By Chuck Sudo in Food on Nov 18, 2013 9:35PM

If there’s one style of beer the Midwest can claim as its own it would be barrel-aging. Pouring beer into casks and barrels is nothing new—even Budweiser boasts about being “beechwood aged”—but craft beer’s current fascination with the practice can be seen as equal parts shock and awe as craftsmanship. Every brewery can make a bourbon barrel-aged stout (and most breweries have tried since Greg Hall overloaded his first mash tun to make Goose Island Bourbon County Stout to celebrate Goose Island Clybourn’s 1,000th batch) but not everyone can do so successfully.

Craft breweries now recognize barrel aging isn’t limited to a bourbon barrel and some patience. Sour and wild ales like Goose Island’s “Sisters” line are proving to be as popular with beer geeks as the whiskey barrel bombs. The Illinois Craft Brewers Guild dedicated a room at last weekend’s 11th annual Festival of Wood and Barrel-Aged beers to sours, showing how far the pendulum has swung. Fans of heavy beers still had plenty of options but the “sour room” showed how barrel aging programs among Illinois brewers and their peers nationwide have grown. The addition of the dedicated sour room also gave festival attendees more space to maneuver this year, the festival's second at the Bridgeport Art Center.

One of the reasons barrel aging is almost a prerequisite for Midwestern brewers these days is the short lengths of the seasons here. “If you’re on the West Coast a hoppy pale ale is perfect after a hot day in the sun,” Michael Kiser, of the website Good Beer Hunting, told me during the afternoon session. “Here in the Midwest the warm season is so short that it almost lends itself to breweries that want to age their beers in some wood.

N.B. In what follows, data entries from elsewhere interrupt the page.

First-principles data

MACE-MPA-0 (machine-learned potential) gives Ba3SSe2 [P-3m1] (+2% biaxial strain in the (11-20) plane) a strain energy of 6.907 meV per atom and a half-trace of the in-plane stress tensor (compression negative) of 1.491 GPa.

SevenNet-l3i5 (machine-learned potential) gives CsRbLa$_{2}$O$_{4}$ [P$\bar{6}$m2, No. 187] (-3% uniaxial deformation along [1$\bar{1}$00]) a strain energy of 6.687 meV per atom and a uniaxial stress σ (positive in tension) of -3.387 GPa.

r²SCAN gives Pb$_{3}$SnSe$_{2}$Te$_{2}$ [P4/mmm, No. 123] (-1.5% uniaxial deformation along [110]) a strain energy of 2.979 meV per atom and a uniaxial stress σ (positive in tension) of -2.038 GPa.

GGA-PBEsol predicts that Na2Hg2CaBi2 [R-3m] (+2% biaxial strain in the (0001) plane) (remark: doubtful) has a strain energy of 4.920 meV per atom.

SevenNet-l3i5 (machine-learned potential) gives Fe$_{2}$Co$_{2}$Ni [R3m, No. 160] (biaxially strained by -1.2% in the (0001) plane) a strain energy of 4.854 meV per atom and a half-trace of the in-plane stress tensor (compression negative) of -5.923 GPa.

MACE-MPA-0 (machine-learned potential) predicts that Hf3Zr2N4 [C2/m] (-2.4% biaxial strain in the (001) plane) has a strain energy of 21.36 meV per atom and a half-trace of the in-plane stress tensor (compression negative) of -11.29 GPa.

r²SCAN predicts that Co$_{2}$C (dicobalt carbide) [Pnnm, No. 58] (ε = -2.25% along [100], all other strain components zero) has a strain energy of 5.576 meV per atom and a uniaxial stress σ (positive in tension) of -9.148 GPa.

GGA-PBEsol predicts that Cu2GeSe3 [Cc] (+1% uniaxial strain along [100], other dimensions held) has a strain energy of 0.707 meV per atom and a uniaxial stress σ (positive in tension) of 1.151 GPa.

vdW-DF2 predicts that B20 cobalt monogermanide [P2$_{1}$3, No. 198] (biaxially strained by -3.6% in the (001) plane, cell otherwise fixed) has a strain energy of 21.66 meV per atom and a half-trace of the in-plane stress tensor (compression negative) of -7.758 GPa.

PET-MAD-S 1.6 (machine-learned potential) gives BaSe$_{2}$Mo$_{2}$O$_{11}$ [Cmc2$_{1}$, No. 36] (biaxially strained by +2.25% in the (010) plane, cell otherwise fixed) a strain energy of 7.190 meV per atom and a half-trace of the in-plane stress tensor (compression negative) of 3.176 GPa.

GGA-PBEsol predicts that Pb$_{5}$S$_{2}$SeTe$_{2}$ [I4mm, No. 107] (biaxially strained by +3% in the (110) plane, cell otherwise fixed) has a strain energy of 14.90 meV per atom and a half-trace of the in-plane stress tensor (compression negative) of 2.485 GPa.

MACE-MPA-0 (machine-learned potential) gives Cu$_{2}$CdSnSeTe$_{3}$ [Cm, No. 8] (-3% uniaxial deformation along [100]) a strain energy of 3.645 meV per atom and a uniaxial stress σ (positive in tension) of -1.297 GPa.

PET-OMat-S (machine-learned potential) predicts that indium(II) telluride-I (+1.6% uniaxial deformation along [001]) has a strain energy of 1.029 meV per atom and a uniaxial stress σ (positive in tension) of 0.605 GPa.

PET-OMAD-S+D3(BJ) (machine-learned potential) predicts that SrCaMgPAs [Cmc2$_{1}$, No. 36] (biaxially strained by +2.4% in the (100) plane) has a strain energy of 6.465 meV per atom and a half-trace of the in-plane stress tensor (compression negative) of 1.752 GPa.

MACE-MPA-0 (machine-learned potential) predicts that Ca$_{2}$PdAu$_{3}$In$_{2}$ [P3m1, No. 156] (biaxially strained by +2% in the (0001) plane, cell otherwise fixed) has a strain energy of 8.217 meV per atom and a half-trace of the in-plane stress tensor (compression negative) of 2.755 GPa.

GGA-PBEsol gives RbCdCl$_{2}$Br [P4/mmm, No. 123] (+1% uniaxial deformation along [001]) a strain energy of 0.328 meV per atom and a uniaxial stress σ (positive in tension) of 0.487 GPa.

GGA-PBEsol gives Hg$_{7}$Se$_{5}$Te$_{2}$ [R3m, No. 160] (biaxially strained by -1.5% in the (0001) plane) a strain energy of 3.537 meV per atom and a half-trace of the in-plane stress tensor (compression negative) of -1.222 GPa.

GGA-PBEsol predicts that AuRhO$_{2}$ [R$\bar{3}$m, No. 166] (applied [1$\bar{1}$00]–[0001] shear of +5.4%) has a strain energy of 3.740 meV per atom and a τ$_{shear}$ of 1.800 GPa.

EAM (force field) gives Fe$_{5}$PdNi$_{6}$ [Cmmm, No. 65] (-3% uniaxial deformation along [100]) a strain energy of 1.590 meV per atom and a uniaxial stress σ (positive in tension) of -1.187 GPa.

r²SCAN gives HfFeAl$_{5}$ [P4/mmm, No. 123] (biaxially strained by -3.6% in the (110) plane) (remark: doubtful) a strain energy of 34.48 meV per atom.

MACE-MPA-0+D3(BJ) (machine-learned potential) gives willemite-II trisilicon tetranitride (biaxially strained by +0.5% in the (001) plane) a strain energy of 0.549 meV per atom and a half-trace of the in-plane stress tensor (compression negative) of 1.858 GPa.

PET-OMAD-S (machine-learned potential) gives CuCo2Al3 [I4/mmm] (+6.75% shear strain between [100] and [001]) a strain energy of 21.32 meV per atom and a τ$_{shear}$ of 8.652 GPa.

MACE-MPA-0 (machine-learned potential) gives Ge$_{5}$Si$_{4}$C [Imm2, No. 44] (biaxially strained by +1.5% in the (001) plane) a strain energy of 2.709 meV per atom and a half-trace of the in-plane stress tensor (compression negative) of 1.475 GPa.

r²SCAN predicts that alpha-germanium(II) telluride (applied [1$\bar{1}$00]–[11$\bar{2}$0] shear of +1.5%) has a strain energy of 0.727 meV per atom and a τ$_{shear}$ of 0.557 GPa.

Goose Island still leads the charge in barrel aging and medaled in several categories Saturday, but many of the standouts I sampled were from other breweries; St. Louis has more than Anheuser-Busch laying their beers down in some wood. Perennial Artisan Ale had some of the longest lines of the festival for their Abraxas stout aged in Rittenhouse Rye barrels with ancho chiles, cacao nibs, vanilla beans and cinnamon. The lines were only slightly smaller for their La Boheme Kriek, a Flanders Red fermented in cabernet barrels with a blend of wild yeasts and Michigan sour cherries.

Another St. Louis brewery, Side Project, blew attendees away with their two offerings. The better of the two, Fuzzy, was an American Wild Ale aged with Missouri white peaches, a blend of wild yeasts and aged in American oak chardonnay barrels. The sweetness of the peaches cut through the malt and tartness and brought to mind memories of hot muggy August days.

The inventiveness of local brewers also impressed. Off Color Brewing continued to show why it’s going to be a game changer among Chicago’s growing number of breweries with sessionable barrel-aged selections like “Cherry Trouble” and “Radlersnake.” Both use Off Color’s Troublesome gose beer as a base and are aged in gin barrels. The former has brett yeast and cherries added to the mix while the latter is a gin barrel-aged radler made with Pellegrino lemon soda. It took Off Color’s John Laffler to convince me these beers even kissed oak.

All these are examples of what brewers have known for centuries. Aging beer in wood doesn’t help the alcohol content; it provides flavor you won’t pick up in the malt or hops in the form of extra spices and sugars. If it’s good enough for Budweiser it’s good enough for me.